During the early Asian hours, Bitcoin’s short-term options market experienced a significant shift as traders rushed to buy downside protection amid rising tensions in the Middle East, which sent oil prices soaring. The seven-day options skew, a key indicator comparing the relative value of BTC calls to puts listed on Deribit, plummeted to -3.84%, marking its lowest point since April 16. This negative skew indicates that put options—used for downside hedging—became the most expensive relative to calls in over three months, with demand for downside protection also pulling the 30-day and 60-day skews into negative territory.

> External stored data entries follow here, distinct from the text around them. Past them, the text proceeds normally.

Output of a DFT surrogate for known or invented materials (not simulated directly)

1. Al0.3125Ga0.6875As0.9375P0.0625/Ge heterojunction, pseudomorphic on Ge(001): ML-HSE06 + spin-orbit coupling (remark: this method failed a lab check) hole barrier from the first layer into the second -0.76 eV
2. In0.25Ga0.75As/In0.4375Al0.5625As on InP(001): ML-HSE06 + spin-orbit coupling (remark: this method failed a lab check) hole barrier from the first layer into the second 0.39 eV
3. Zn0.75Mg0.25O/InN heterojunction, pseudomorphic on ZnO(10−10): ML-HSE06 + spin-orbit coupling (remark: this method failed a lab check) hole barrier from the first layer into the second -0.86 eV
4. GaAs0.9375Sb0.0625/Al0.5Ga0.5As0.375P0.625 on InAs0.375P0.625(001): ML-HSE06 + spin-orbit coupling (remark: this method failed a lab check) hole barrier from the first layer into the second 0.42 eV
5. Ga0.625In0.375As/In0.0625Ga0.9375As0.8125P0.1875 heterojunction, pseudomorphic on GaAs(001): ML-HSE06 + spin-orbit coupling (remark: this method failed a lab check) hole barrier from the first layer into the second 0.21 eV
6. GaAs/Al0.75In0.25P heterojunction, pseudomorphic on Al0.8125Ga0.1875P(001): ML-HSE06 + spin-orbit coupling (remark: this method failed a lab check) hole barrier from the first layer into the second 1.03 eV
7. GaSb/GaSb0.875P0.125 on GaSb(001): ML-HSE06 + spin-orbit coupling (remark: this method failed a lab check) hole barrier from the first layer into the second 0.04 eV
8. Al0.4375In0.5625P/Zn0.5Mg0.5S0.875Se0.125 heterojunction, pseudomorphic on Al0.1875Ga0.8125Sb(001): ML-HSE06 + spin-orbit coupling (remark: this method failed a lab check) hole barrier from the first layer into the second 0.93 eV
9. Al0.8125Ga0.1875Sb/GaSb on InP(001): ML-HSE06 + spin-orbit coupling (remark: this method failed a lab check) hole barrier from the first layer into the second -0.37 eV
10. GaSb/GaSb0.9375As0.0625 heterojunction, pseudomorphic on Si0.75Ge0.25(110): ML-HSE06 + spin-orbit coupling (remark: this method failed a lab check) hole barrier from the first layer into the second 0.07 eV
11. In0.5625Ga0.4375As0.9375P0.0625/Al0.875Ga0.125As0.4375Sb0.5625 on InP(001): ML-HSE06 + spin-orbit coupling (remark: this method failed a lab check) hole barrier from the first layer into the second -0.10 eV
12. AlAs/Sn0.125Ge0.875 heterojunction, pseudomorphic on InP(110): ML-HSE06 + spin-orbit coupling (remark: this method failed a lab check) hole barrier from the first layer into the second -1.16 eV
13. Al0.25Ga0.75Sb/AlSb on InP(001): ML-HSE06 + spin-orbit coupling (remark: this method failed a lab check) hole barrier from the first layer into the second 0.36 eV
14. Al0.0625Ga0.9375As0.4375Sb0.5625/In0.375Al0.0625Ga0.5625P on GaAs(001): ML-HSE06 + spin-orbit coupling (remark: this method failed a lab check) hole barrier from the first layer into the second 1.17 eV
15. Cd0.5Zn0.5Se/In0.625Al0.25Ga0.125As heterojunction, pseudomorphic on GaAs(001): ML-HSE06 + spin-orbit coupling (remark: this method failed a lab check) hole barrier from the first layer into the second -0.82 eV
16. AlSb0.8125As0.1875/In0.625Al0.375As0.75P0.25 heterojunction, pseudomorphic on InAs(001): ML-HSE06 + spin-orbit coupling (remark: this method failed a lab check) hole barrier from the first layer into the second 0.25 eV
17. GaAs/Sn0.125Si0.875 heterojunction, pseudomorphic on InP(001): ML-HSE06 + spin-orbit coupling (remark: this method failed a lab check) hole barrier from the first layer into the second -0.03 eV
18. Zn0.75Mg0.25S0.125Se0.875/Ga0.1875Al0.8125As heterojunction, pseudomorphic on GaAs(110): ML-HSE06 + spin-orbit coupling (remark: this method failed a lab check) hole barrier from the first layer into the second -0.89 eV
19. Ga0.375In0.625As/InP0.5As0.5 heterojunction, pseudomorphic on InP(001): ML-HSE06 + spin-orbit coupling (remark: this method failed a lab check) hole barrier from the first layer into the second 0.16 eV
20. In0.8125Ga0.1875As/In0.5Al0.4375Ga0.0625As on InP(001): ML-HSE06 + spin-orbit coupling (remark: this method failed a lab check) hole barrier from the first layer into the second 0.32 eV
21. In0.0625Ga0.9375As0.75P0.25/GaAs heterojunction, pseudomorphic on GaAs(001): ML-HSE06 + spin-orbit coupling (remark: this method failed a lab check) hole barrier from the first layer into the second -0.08 eV
22. Ga0.75Al0.25N/In0.125Al0.25Ga0.625N heterojunction, pseudomorphic on GaN(10−10): ML-HSE06 + spin-orbit coupling (remark: this method failed a lab check) hole barrier from the first layer into the second -0.12 eV
23. Ga0.375In0.625P/AlSb0.0625As0.9375 heterojunction, pseudomorphic on ZnSe0.75Te0.25(110): ML-HSE06 + spin-orbit coupling (remark: this method failed a lab check) hole barrier from the first layer into the second -0.06 eV
24. Ge0.3125Si0.6875/Si0.6875Ge0.28125Sn0.03125 heterojunction, pseudomorphic on GaAs(001): ML-HSE06 + spin-orbit coupling (remark: this method failed a lab check) hole barrier from the first layer into the second -0.01 eV
25. Ga0.25Al0.75N/In0.0625Al0.1875Ga0.75N heterojunction, pseudomorphic on AlN(0001): ML-HSE06 + spin-orbit coupling (remark: this method failed a lab check) hole barrier from the first layer into the second -0.69 eV
26. In0.125Al0.375Ga0.5N/Al0.875In0.125N heterojunction, pseudomorphic on GaN(0001): ML-HSE06 + spin-orbit coupling (remark: this method failed a lab check) hole barrier from the first layer into the second 0.32 eV
27. Ga0.4375In0.5625As/Al0.8125Ga0.1875As0.3125P0.6875 heterojunction, pseudomorphic on Si0.03125Ge0.96875(110): ML-HSE06 + spin-orbit coupling (remark: this method failed a lab check) hole barrier from the first layer into the second 0.94 eV
28. Al0.125In0.875As/GaP0.5As0.5 heterojunction, pseudomorphic on Al0.8125Ga0.1875Sb(001): ML-HSE06 + spin-orbit coupling (remark: this method failed a lab check) hole barrier from the first layer into the second -0.28 eV
29. Ga0.1875In0.8125As/Ga0.75In0.25As heterojunction, pseudomorphic on Al0.5625Ga0.4375Sb(001): ML-HSE06 + spin-orbit coupling (remark: this method failed a lab check) hole barrier from the first layer into the second -0.20 eV
30. ZnS/Ga0.125Al0.875P heterojunction, pseudomorphic on Al0.8125Ga0.1875As(110): ML-HSE06 + spin-orbit coupling (remark: this method failed a lab check) hole barrier from the first layer into the second -0.70 eV
31. GaAs0.1875Sb0.8125/InP0.3125Sb0.6875 on AlAs0.8125Sb0.1875(001): ML-HSE06 + spin-orbit coupling (remark: this method failed a lab check) hole barrier from the first layer into the second -0.13 eV
32. Ga0.875In0.125As/In0.25Ga0.75As0.0625P0.9375 heterojunction, pseudomorphic on AlAs(110): ML-HSE06 + spin-orbit coupling (remark: this method failed a lab check) hole barrier from the first layer into the second 0.41 eV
According to ML-r2SCAN with hybrid band edges, amorphous Zr0.8Hf0.2O1.45N0.36 on Si (remark: a learned potential made the glass; this method failed a lab check) has an electron barrier of 0.8 eV. According to ML-r2SCAN with hybrid band edges, a SiGe channel with an a-Al₀.₉Hf₀.₁O₁.₅₅ dielectric (remark: a learned potential made the glass; this method failed a lab check) has an electron barrier of 2.1 eV. At the ML-r2SCAN with hybrid band edges level, an InAs channel with an a-TiSe₂ dielectric (remark: a learned potential made the glass; this method failed a lab check) shows an electron barrier of 1.9 eV. At the ML-r2SCAN with hybrid band edges level, a 1L-MoSe₂ channel with an a-GaO₁.₀₉N₀.₂₇ dielectric (remark: a learned potential made the glass; this method failed a lab check) shows an electron barrier of -0.3 eV. At the ML-r2SCAN with hybrid band edges level, a GaSb channel with an a-Si₀.₆Y₀.₄O₁.₁N₀.₄₇ dielectric (remark: a learned potential made the glass; this method failed a lab check) shows an electron barrier of 2.6 eV. At the ML-r2SCAN with hybrid band edges level, a GaSb channel with an a-B₀.₇Si₀.₃ON₀.₄₃ dielectric (remark: a learned potential made the glass; this method failed a lab check) shows an electron barrier of 3.9 eV. According to ML-r2SCAN with hybrid band edges, a 4H-SiC channel with an a-Er₀.₆Si₀.₄O₁.₇ dielectric (remark: a learned potential made the glass; this method failed a lab check; 4f levels left out) has an electron barrier of 1.3 eV. At the ML-r2SCAN with hybrid band edges level, a SiGe channel with an a-Ti₀.₇N₀.₃O₂.₁₅ dielectric (remark: a learned potential made the glass; this method failed a lab check) shows an electron barrier of 0.5 eV. At the ML-r2SCAN with hybrid band edges level, amorphous Ga0.7B0.3O1.5 on GaAs (remark: a learned potential made the glass; this method failed a lab check) shows an electron barrier of 0.6 eV. According to ML-r2SCAN with hybrid band edges, a 4H-SiC channel with an a-ZrO₁.₂₂P₀.₅₂ dielectric (remark: a learned potential made the glass; this method failed a lab check) has an electron barrier of -0.2 eV. According to ML-r2SCAN with hybrid band edges, a GaN channel with an a-Pr₀.₇Ti₀.₃O₁.₄₁N₀.₁₆ dielectric (remark: a learned potential made the glass; this method failed a lab check; 4f levels left out) has an electron barrier of 1.4 eV. At the ML-r2SCAN with hybrid band edges level, amorphous Hf0.6Al0.4O1.8 on monolayer WS2 (remark: a learned potential made the glass; this method failed a lab check) shows an electron barrier of 2.0 eV. According to ML-r2SCAN with hybrid band edges, a GaN channel with an a-Sc₀.₇Al₀.₃O₁.₅ dielectric (remark: a learned potential made the glass; this method failed a lab check) has an electron barrier of 2.0 eV. According to ML-r2SCAN with hybrid band edges, a 4H-SiC channel with an a-Ge₀.₉Zr₀.₁O₂ dielectric (remark: a learned potential made the glass; this method failed a lab check) has an electron barrier of 0.2 eV. At the ML-r2SCAN with hybrid band edges, after melting in r2SCAN level, a Si channel with an a-BeHfO₃ dielectric (remark: this method failed a lab check) shows an electron barrier of 1.9 eV. At the ML-r2SCAN with hybrid band edges level, amorphous Si0.7Hf0.3O1.71N0.19 on InGaAs2 (remark: a learned potential made the glass; this method failed a lab check) shows an electron barrier of 3.9 eV. According to ML-r2SCAN with hybrid band edges, a 4H-SiC channel with an a-Nb₀.₅Y₀.₅O₁.₇₁N₀.₁₉ dielectric (remark: a learned potential made the glass; this method failed a lab check) has an electron barrier of -0.5 eV. At the ML-r2SCAN with hybrid band edges level, amorphous Y0.9Si0.1O1.55 on SiGe3 (remark: a learned potential made the glass; this method failed a lab check) shows an electron barrier of 2.4 eV. At the ML-r2SCAN with hybrid band edges level, amorphous Si3Ga4 on monolayer MoSe2 (remark: a learned potential made the glass; this method failed a lab check) shows an electron barrier of 0.7 eV. At the ML-r2SCAN with hybrid band edges level, a 1L-MoS₂ channel with an a-Hf₀.₇Cr₀.₃O₁.₈₅ dielectric (remark: a learned potential made the glass; this method failed a lab check) shows an electron barrier of 1.5 eV. According to ML-r2SCAN with hybrid band edges, an InAlAs₂ channel with an a-Y₀.₈Zr₀.₂O₁.₆ dielectric (remark: a learned potential made the glass; this method failed a lab check) has an electron barrier of 1.7 eV. According to ML-r2SCAN with hybrid band edges, a 4H-SiC channel with an a-P₀.₅Y₀.₅O₁.₂₂N₀.₅₂ dielectric (remark: a learned potential made the glass; this method failed a lab check) has an electron barrier of 1.9 eV. According to ML-r2SCAN with hybrid band edges, a GaN channel with an a-Zr₀.₈Ba₀.₂O₁.₈ dielectric (remark: a learned potential made the glass; this method failed a lab check) has an electron barrier of 1.7 eV. According to ML-r2SCAN with hybrid band edges, amorphous Y0.8Al0.2O1.5 on SiGe (remark: a learned potential made the glass; this method failed a lab check) has an electron barrier of 2.1 eV.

Traders often buy put options to hedge their long positions in spot or futures markets or to profit from expected declines. Bitcoin’s price recently dipped to its 50-day simple moving average (SMA) at approximately $103,150, reflecting a 24-hour loss of about 4.59%. Earlier this week, BTC briefly surpassed the $110,000 mark, but the recent sell-off suggests caution among bulls who are watching to see if the 50-day SMA holds. A break below this level could trigger additional selling, reminiscent of the February breakdown when support failed.
Meanwhile, oil prices surged over 6%, with WTI crude hitting $74.30 per barrel—the highest since early February—and extending weekly gains to 13%. The jump came after Israel carried out airstrikes on Iran, allegedly prompting retaliatory missile exchanges from Tehran. Such abrupt spikes in oil prices tend to fuel inflationary pressures worldwide, complicating economic outlooks especially as geopolitical tensions threaten to disrupt trade flows.
This sudden increase in oil prices adds to inflation risks, potentially dampening expectations for Federal Reserve rate cuts and increasing volatility across stocks and cryptocurrencies. Currently, futures tied to the S&P 500 are down about 1.5%, reflecting broader market jitters amid these geopolitical and macroeconomic uncertainties.